Method 2: Use CrawlSpider for automated link extraction and crawling (cleaner and more efficient).
This guide covers:
- CrawlSpider introduction
- CrawlSpider usage
- Creating CrawlSpider-based crawlers
- LinkExtractor
- Rule parser
Introduction
CrawlSpider extends the base Spider class with additional powerful features. The most notable is the LinkExtractors module for automatic link extraction. While the base Spider class is designed for scraping URLs in the start_urls list, CrawlSpider is better suited for recursive extracting and following links from crawled pages.
Usage
1. Create a Scrapy project
scrapy startproject projectName
2. Create a CrawlSpider-based crawler
scrapy genspider -t crawl spiderName www.example.com
The -t crawl flag creates a crawler based on CrawlSpider rather than the base Spider class.
3. Generated CrawlSpider File Structure
# -*- coding: utf-8 -*-
import scrapy
from scrapy.linkextractors import LinkExtractor
from scrapy.spiders import CrawlSpider, Rule
class MyCrawlerSpider(CrawlSpider):
name = 'myCrawler'
start_urls = ['http://www.example.com/']
rules = (
Rule(LinkExtractor(allow=r'Items/'), callback='parse_item', follow=True),
)
def parse_item(self, response):
item = {}
return item
Key components:
- Lines 2-3: Import required CrawlSpider modules
- Line 7: Class inherits from
CrawlSpider - Lines 12-14: Define link extraction rules
- Line 16: Data parsing method
4. LinkExtractor
Extracts URLs from responses based on specified rules.
LinkExtractor(
allow=r'Items/', # Regex pattern for allowed URLs
deny=xxx, # Regex pattern for denied URLs
restrict_xpaths=xxx, # XPath expression for extraction
restrict_css=xxx, # CSS selector for extraction
deny_domains=xxx, # Domains to exclude
)
5. Rule
Parses pages based on links extracted by LinkExtractor.
Rule(LinkExtractor(allow=r'Items/'), callback='parse_item', follow=True)
Parameters:
| Paramter | Description |
|---|---|
| 1st | LinkExtractor instance |
| 2nd | Callback function for parsing |
| 3rd | Follow flag - whether to continue extracting links from parsed pages (defaults to True when callback is None) |
6. Rules Tuple
The rules tuple contains one or more Rule objects, each representing a different extraction strategy.
7. CrawlSpider Workflow
- Fetch page content from start_urls
- LinkExtractor extracts matching URLs from the response
- Rule parser processes extracted URLs according to defined rules
- Parsed data is stored in items and sent to pipelines
Practical Example
Scraping Qiushibaike Picture Section
# -*- coding: utf-8 -*-
import scrapy
from scrapy.linkextractors import LinkExtractor
from scrapy.spiders import CrawlSpider, Rule
class PicCrawlerSpider(CrawlSpider):
name = 'picSpider'
start_urls = ['https://www.qiushibaike.com/pic/']
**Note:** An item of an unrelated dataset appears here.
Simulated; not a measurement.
{"formula": "La3AgSnS7", "space_group": "P6_3", "property": "Pockels effect", "method": {"name": "r²SCAN perturbation theory for χ⁽²⁾, the Raman tensors, the Born charges and the vibrations at Γ, in a clamped cell at 0 K and at low optical frequency", "program": "The DFT code, with our own scripts for combining those by Veithen, Gonze and Ghosez's formula", "known_error": "In our tests on ten bulk crystals with gaps over 1.5 eV in r²SCAN, a main entry was typically 16% from the measured one and 0.6 to 1.3 times it, but three or four times off against films of AlN and GaN, and other entries were rougher."}, "notes": ["r is in Voigt's notation, with x along a and z along c. Symmetry gives the entries that aren't listed, and all change sign in the inverted crystal.", "Each largest value is over all polarisations of the light and directions of the field. The field's sense, which isn't given, is the one that makes r positive, and its parts' signs follow that.", "A field E changes the refractive index n by −n³rE/2.", "Where a cation has a lone pair, as Pb, Bi and Sn can, r²SCAN can greatly overstate the polar distortion, as it did in PbTiO₃ and Sn₂P₂S₆.", "The values leave out spin–orbit coupling.", "The remaining notes are on the crystal's structure and ground state.", "r²SCAN puts Cu's and Ag's filled d levels too high, so such a compound's gap is typically 0.6 to 1.1 eV too narrow, and can close."], "structure": {"cell": {"a": 10.486, "c": 6.049}, "sites": [["Ag", "2a", 0, 0, 0], ["La", "6c", 0.1311, 0.359, 0.0654], ["Sn", "2b", "1/3", "2/3", 0.6435], ["S", "2b", "1/3", "2/3", 0.2541], ["S", "6c", 0.0953, 0.5788, 0.8108], ["S", "6c", 0.1003, 0.2664, 0.5392]], "relaxed_in": "r²SCAN", "starting_structure": "a calculated one from the Materials Project"}, "values": {"largest_r_pm_per_V": 0.6, "largest_n3r_pm_per_V": 10.7, "largest_n3r_over_the_permittivity_along_the_field_pm_per_V": 0.59, "of_the_largest_r": {"light_polarised": "at θ = 90° from z, at any φ", "field": "along c", "electrons_part_pm_per_V": -0.54, "ions_part_pm_per_V": 1.14, "clamped_permittivity_along_the_field": 18.3, "vibrations_that_give_most": [{"frequency_cm-1": 159, "part_pm_per_V": 0.69, "kinetic_energy": "68% on La and 30% on S"}, {"frequency_cm-1": 33, "part_pm_per_V": 0.44, "kinetic_energy": "82% on Ag and 12% on La"}, {"frequency_cm-1": 141, "part_pm_per_V": 0.38, "kinetic_energy": "51% on S and 47% on La"}]}, "r_pm_per_V": {"r13": 0.6, "r51": -0.47, "r33": -0.44, "r41": 0.08}, "electrons_parts_pm_per_V": {"r13": -0.54, "r51": -0.54, "r33": 0.33, "r41": 0.0}, "ions_parts_pm_per_V": {"r13": 1.14, "r51": 0.07, "r33": -0.77, "r41": 0.08}, "refractive_indices_for_light_polarised": {"across c": 2.614, "along c": 2.603}}, "ground_state": {"method": "r²SCAN", "program": "dft", "energy_above_hull_meV_per_atom": 0, "magnetic_order": "none"}, "notes_on_the_results": {"notes": ["The electrons' response keeps r²SCAN's own gap, which is about 2.4 eV on its k-mesh, though a mesh can miss the band edges. The cell is clamped, as above its acoustic resonances, so the part that a piezoelectric strain adds is left out.", "An assumed error of 0.06 eV/Å² in the force constants could change the largest r by about 0.09 pm/V.", "The product n³r is largest for about the same light and field as r.", "The ratio of n³r to the clamped permittivity along the field is largest for about the same light and field as r."]}, "run_times": {"this_property": ["r²SCAN DFPT Raman tensors and χ⁽²⁾ with their ground state (24 atoms, 36 k-points, further k-points of its own for the field's response): 6.0 min on 16 vCPUs (AMD EPYC).", "r²SCAN DFPT Γ-point phonons, permittivity and Born charges with their ground state (24 atoms, 45 k-points, further k-points of its own for the field's response): 3.5 min on 16 vCPUs (AMD EPYC).", "Together these used 2.5 vCPU-hours."]}}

# Link extractors for pagination
pagination_links = LinkExtractor(allow=r'/pic/page/\d+\?') # s=random param
first_page_link = LinkExtractor(allow=r'/pic/$')
rules = (
Rule(pagination_links, callback='parse_page', follow=True),
Rule(first_page_link, callback='parse_page', follow=True),
)
def parse_page(self, response):
print(response)
Main Crawler Implementation
# -*- coding: utf-8 -*-
import scrapy
from scrapy.linkextractors import LinkExtractor
from scrapy.spiders import CrawlSpider, Rule
from myproject.items import JokeItem
import re
class JokeSpider(CrawlSpider):
name = 'jokeSpider'
start_urls = ['http://www.qiushibaike.com/']
page_link = LinkExtractor(allow=r'/8hr/page/\d+/')
rules = (
Rule(page_link, callback='extract_jokes', follow=True),
)
def extract_jokes(self, response):
joke_divs = response.xpath('//div[@id="content-left"]/div')
for div in joke_divs:
item = JokeItem()
item['author'] = div.xpath('./div/a[2]/h2/text()').extract_first().strip('\n')
item['content'] = div.xpath('.//div[@class="content"]/span/text()').extract_first().strip('\n')
yield item
Item Definition
# -*- coding: utf-8 -*-
import scrapy
class JokeItem(scrapy.Item):
author = scrapy.Field()
content = scrapy.Field()
Pipeline Implementation
# -*- coding: utf-8 -*-
class JokePipeline(object):
def __init__(self):
self.file_handler = None
def open_spider(self, spider):
print('Spider started')
self.file_handler = open('./jokes.txt', 'w')
def process_item(self, item, spider):
self.file_handler.write(item['author'] + ':' + item['content'] + '\n')
return item
def close_spider(self, spider):
print('Spider finished')
self.file_handler.close()
Settings Configuration
Add the pipeline to settings.py:
ITEM_PIPELINES = {
'myproject.pipelines.JokePipeline': 300,
}
Execution
Run the crawler:
scrapy crawl jokeSpider
Result are saved to jokes.txt.